Contexts allow you to separate variables of two terms without creating a renamed copy of one of the terms. Say we have two terms with different Contexts: (t1,c1) and (t2,c2). If t1 and t2 share a variable, say v3, occurrences in t1 are a different variable from occurrences in t2, because the contexts are different. Think of the those variables as (v3,c1) and (v3,c2). In fact, when an instantiation is recorded in a Context, the variable in question is set to a pair, say (t4,c4) rather than just t4, because we have to know how to interpret the variables of t4.
There are situations where the terms being unified really do share variables, for example when factoring the literals of a clause; in those cases, you simply use the same context for both terms.
When you call unify(), match(), or any other routine that tries to make terms identical by instantiation, the terms you give are not changed---all of the action happens in their contexts (and in the trail, see below). So you do not have to copy terms before calling the routine.
When a unify or match routine succeeds, the Contexts are updated to reflect the common instance of the terms. Also, a Trail is returned. A Trail is a linked list of (variable,context) pairs telling exactly which variables were instantiated during the operation. Its purpose is to quickly restore the Contexts to their previous states.
You must explicitly allocate and free Contexts. To save time, we don't initialize the arrays each time a Context is re-allocated, and we don't check that Contexts are clear when they are freed. Therefore, you must make sure that a Context is clear before freeing it. See undo_subst(). Also, if you forget to clear the Context with undo_subst(), you will have a memory leak, because the Trail will be lost. (If you suspect that you have a bug which causes a non-empty context to be freed, you can enable a run-time check in free_context() and recompile unify.c.)
When you wish to find out what a context does to a term t, you can call apply(), which builds a new copy of the term with all of the instantiations of the context applied to the term t. But I wrote above that (v3,c1) is a different variable from (v3,c2)---what does apply do with uninstantiated variables? Each context has a unique multiplier (a small natural number); When apply() gets to an uninstantiated variable v, it returns a variable with index (multiplier*MAX_VARS)+VARNUM(v). Of course, this can give you VARNUMs > MAX_VARS, so you may have to rename variables of the result before calling a unification routine on the result.

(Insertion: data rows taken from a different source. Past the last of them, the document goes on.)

DFT results

According to r2SCAN meta-GGA, ordered Hf<sub>0.5</sub>Ti<sub>0.5</sub>V<sub>3</sub> in P2<sub>1</sub>/m, #11 (superlattice with a 2 + 2 repeat) has an avg. distance from Ti to its 13 NNs of 2.961 angstrom and an avg. distance from Hf to its 13 NNs of 2.987 angstrom.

First-principles data

Ta2Nb2CN3 in P-3m1, (11-20) surface, 6.1 Å film / PET-OMAD-S (machine-learned potential) / surface energy 2.46 J/m²
orthorhombic La2YLuO4Te2 in No. 38 / SevenNet-l3i5 (machine-learned potential) / shear modulus (Hill average) 16.46 GPa / Young's modulus (Hill average) 45.44 GPa / highest zone-centre vibration of the computed cell 542.0 cm⁻¹ / energy of mixing from LaYO2Te and LaLuO2Te in the I4mm structure -0.240 meV/atom / Poisson's ratio (Hill average) 0.380 / longitudinal speed of sound in a polycrystal 3.520 km/s
CoCl3, neutral vacancy on the chlorine sublattice in a sheet, supercell of 32 atoms, under chlorine-rich conditions / r²SCAN+rVV10 (remark: doubtful: the cell isn't fully relaxed) / formation energy 3.01 eV
trigonal MoVC2 in No. 164, (10-10) face, thickness t = 7.4 Å / PET-OMat-S (machine-learned potential) / surface energy 2.02 J/m²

We ran DFT-r2SCAN on RaWS4 (space group P4/nbm) and found that its formation enthalpy is -1.21 eV per atom.
We ran DFT-r2SCAN on cubic Rb2InGaF6 (space group Fm-3m) and found that its formation enthalpy is -2.77 eV per atom.
When Ti9Ru15Ge8 (space group P42/nnm) is calculated with DFT-r2SCAN, the formation enthalpy is -0.72 eV per atom.
When triclinic NaCa6MnW8O32 (space group P1) is calculated with r2SCAN+U+rVV10, the formation enthalpy is -2.63 eV per atom.
We ran DFT-r2SCAN on β-PdBi2 and found that its formation enthalpy is -0.15 eV per atom.
When Hf3IrPtCuInSnSb (space group P3m1) is calculated with DFT-r2SCAN, the formation enthalpy is -0.77 eV per atom.
When orthorhombic Ga2S3 (space group Cmc2_1) is calculated with DFT-r2SCAN, the formation enthalpy is -0.80 eV per atom. Measurements on Ga2S3 (Cc) find a formation enthalpy of -122.8 kcal/mol (298 K).
We ran r2SCAN+rVV10 on orthorhombic Sr2SnO4 (space group Pbam) and found that its formation enthalpy is -2.68 eV per atom.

DFT results

At the r2SCAN level, a neutral Si vacancy (V_Si) (site 1 of 2) in Sn2Si3C2Ge3 (C2, No. 5) (30-site supercell) shows an average outward displacement of the defect's nearest neighbors of 0.384 Å and a maximum host-atom displacement of 1.408 Å.

According to r2SCAN, a neutral Zn antisite on the Hf site (Zn_Hf) (13-fold site) in Hf3Pt2PdZnIn2 (Cm, No. 8) (27-site supercell) has an average outward displacement of the defect's nearest neighbors of 0.013 Å and a maximum host-atom displacement of 0.181 Å.

At the r2SCAN+D3(BJ) level, a neutral I antisite on the Cl site (I_Cl) (1-fold site) in iodine monochloride (Cm, No. 8) (32-site supercell) shows an average outward displacement of the defect's nearest neighbors of 0.074 Å and a maximum host-atom displacement of 0.320 Å.

At the r2SCAN level, a neutral Ge vacancy (site 1 of 2) in Sn5Ge2Si3 (Imm2) (30-atom cell) shows an average outward displacement of the defect's nearest neighbors of -0.547 Å and a maximum host-atom displacement of 2.456 Å.

According to r2SCAN, a neutral O vacancy (V_O) (next to 2 Mg and 2 Zn) in Mg2CdZn2O5 (C2, No. 5) (30-site supercell) has an average outward displacement of the defect's nearest neighbors of -0.079 Å and a maximum host-atom displacement of 0.235 Å.

According to r2SCAN, a neutral K vacancy (V_K) in K2SrZn2S4 (C2/m, No. 12) (27-site supercell) has an average outward displacement of the defect's nearest neighbors of -0.032 Å and a maximum host-atom displacement of 0.279 Å.

At the r2SCAN level, a neutral Co vacancy (V_Co) in NbCoP (P31m, No. 157) (27-site supercell) shows an average outward displacement of the defect's nearest neighbors of -0.017 Å and a maximum host-atom displacement of 0.136 Å.

According to r2SCAN, a neutral La vacancy (8-fold site) in La3YGa4 (P4/mmm) (32-atom cell) has an average outward displacement of the defect's nearest neighbors of -0.659 Å and a maximum host-atom displacement of 0.659 Å.

At the r2SCAN level, a neutral Mo vacancy (V_Mo) (next to 2 Al, 4 Mo and 2 Ti) in TiMo6Al (C2/m, No. 12) (24-site supercell) shows an average outward displacement of the defect's nearest neighbors of -0.061 Å and a maximum host-atom displacement of 0.106 Å.

At the r2SCAN level, a neutral W antisite on the Ta site (W_Ta) (site 3 of 3) in Ti5Ta5W2 (C2/m, No. 12) (36-site supercell) shows an average outward displacement of the defect's nearest neighbors of -0.024 Å and a maximum host-atom displacement of 0.082 Å.

According to r2SCAN, a neutral Mg vacancy (V_Mg) in Mg3Y3PdCuAl (P3, No. 143) (27-site supercell) has an average outward displacement of the defect's nearest neighbors of -0.005 Å and a maximum host-atom displacement of 0.155 Å.

According to r2SCAN, a neutral C vacancy (Vac_C) (site 3 of 5) in Ta3TiVC5 (R3m, No. 160) (40-site supercell) has an average outward displacement of the defect's nearest neighbors of 0.063 Å and a maximum host-atom displacement of 0.114 Å.

According to r2SCAN, a neutral Hf vacancy (V_Hf) (12-fold site) in Hf6PtAl2 (P-62m, No. 189) (27-site supercell) has an average outward displacement of the defect's nearest neighbors of -0.051 Å and a maximum host-atom displacement of 0.174 Å.

According to r2SCAN, a neutral Ge vacancy (V_Ge) (next to 4 Si) in Ge3Si2C (I-4m2, No. 119) (54-site supercell) has an average outward displacement of the defect's nearest neighbors of -0.353 Å and a maximum host-atom displacement of 0.491 Å.

At the r2SCAN+D3(BJ) level, a neutral In vacancy (V_In) in InGa3Se2S2 (P-3m1, No. 164) (48-site supercell) shows an average outward displacement of the defect's nearest neighbors of -0.070 Å and a maximum host-atom displacement of 0.878 Å.

At the r2SCAN level, a neutral Pb-on-S antisite in Pb2STe (R-3m) (32-atom cell) shows an average outward displacement of the defect's nearest neighbors of 0.104 Å and a maximum host-atom displacement of 0.134 Å.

With HSE06-D3(BJ)//r2SCAN+rVV10, we obtain for the reaction O-SiHCl2* + H → O-SiCl2* + H2 (hydrogen abstraction by a radical; following O-H* + SiHCl3 → O-SiHCl2* + HCl; the grafted Si is bonded to one O of the surface) on α-cristobalite SiO2(101) with 4.9 single silanols per nm² (1.63 nm² cell) a post-reaction slab LUMO (vs. vacuum, any volatile product removed) of -3.70 eV.
With r2SCAN+rVV10, we obtain for the etch step (*Si)2(*SiCl)Si• + CHF3(g) → (*Si)2(*SiCl)SiF + CHF2(g) (the dangling bond taking F from CHF3) on (2×1) Si(100) with one chlorine atom chemisorbed on each atom of the surface dimers (1.18 nm² surface cell) (remark: its k-points omit Γ, so the gap may be too wide) an E_LUMO of the reacted slab (E_vac = 0, any gas product removed) of -4.77 eV.
Calculations on the etch step (*Ge)2(*GeH)GeH + HCl(g) → (*Ge)2(*GeH)GeCl + H2(g) (HCl replacing H) on (2×1) Ge(100) with one hydrogen atom chemisorbed on each atom of the surface dimers (1.28 nm² surface cell) with r2SCAN+rVV10 (remark: its k-points omit Γ, so the gap may be too wide) yield an E_LUMO of the reacted slab (E_vac = 0, any gas product removed) of -3.83 eV.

Computed values

r2SCAN+SOC run on Fe3Al (Fm-3m), +2% biaxial strain in the (001) plane finished: magnetic moment = 1.8 μB/atom [experiment: unstrained Fe3Al (Fm-3m): saturation moment per atom 1.3 μB]
SCAN+rVV10 run on InNbO₄ (indium orthoniobate) (I4̄m2) finished: atomic volume = 14 A^3/atom [experiment: InNbO4 (P2/c): volume 11.96 Å³/atom (diffraction)]
HISS run on Pd₂CuSn₄ (R3̄m), at a pressure of 3 GPa finished: computed electronic band gap = 0.0 eV
PBEsol run on BaPd₂Sn (R3̄m) finished: K0 = 60 GPa
LDA run on PdAg (Pmma) finished: computed electronic band gap = 0.0 eV
PET-OMAD-S (machine-learned potential) run on MgHgBeS3 (Imm2) finished: E_f = -0.8 eV atom⁻¹
PBEsol run on Cd₂Hg₂ZnS₅ (R3m), (0001) plane strained biaxially by -1.5% finished: atomic volume = 23 A^3/atom
PBEsol run on YOs₂P₂ (I4/mmm) finished: K0 = 195 GPa
HSE06 run on K₄PtP₂S₈ (P1̄) finished: E_f = -1.0 eV atom⁻¹
MACE-MPA-0 (machine-learned potential) run on Cu₃CdZn₂Te₆ (P3m1) finished: E_f = -0.2 eV atom⁻¹
r2SCAN run on YScPd₂Ga₂ (P3̄m1) finished: electronic DOS in a window of about ±0.2 eV centered on the Fermi energy = 0.535 states/eV per atom, ħω_p (directional average) = 4.748 eV, intraband plasma frequency ωp (E ∥ ab) = 4.559 eV, unscreened plasma frequency along c = 5.105 eV, ρ × λ (directional average) = 12.84 10⁻¹⁶ Ω m², ab-plane ρ × λ = 14.61 10⁻¹⁶ Ω m²
AM05 run on Li2CaPbBr6 (R3) (remark: doubtful: it includes the strain energy of another functional's geometry) finished: E_f = -1.5 eV atom⁻¹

Unification and matching can be used incrementally. For example, you can all unify() with a context which has entries from a previous call to unify(). Hyperresolution can be implemented by backtracking through the negative literals of a nucleus and the satellites that unify with a given literal of the nucleus, constructing and undoing partial substitutions along the way. Another example is subsumption. Checking whether one clause subsumes another can be done by incremental matching, backtracking through the literals of the potential subsumer, trying to map them to the literals of the other clause.
Associative-commutative unification and matching, and commutative unification and matching, use different unification code, because they have to deal with multiple unifiers for a pair of terms. (These other kinds of unification and matching may use the Context data type defined here.)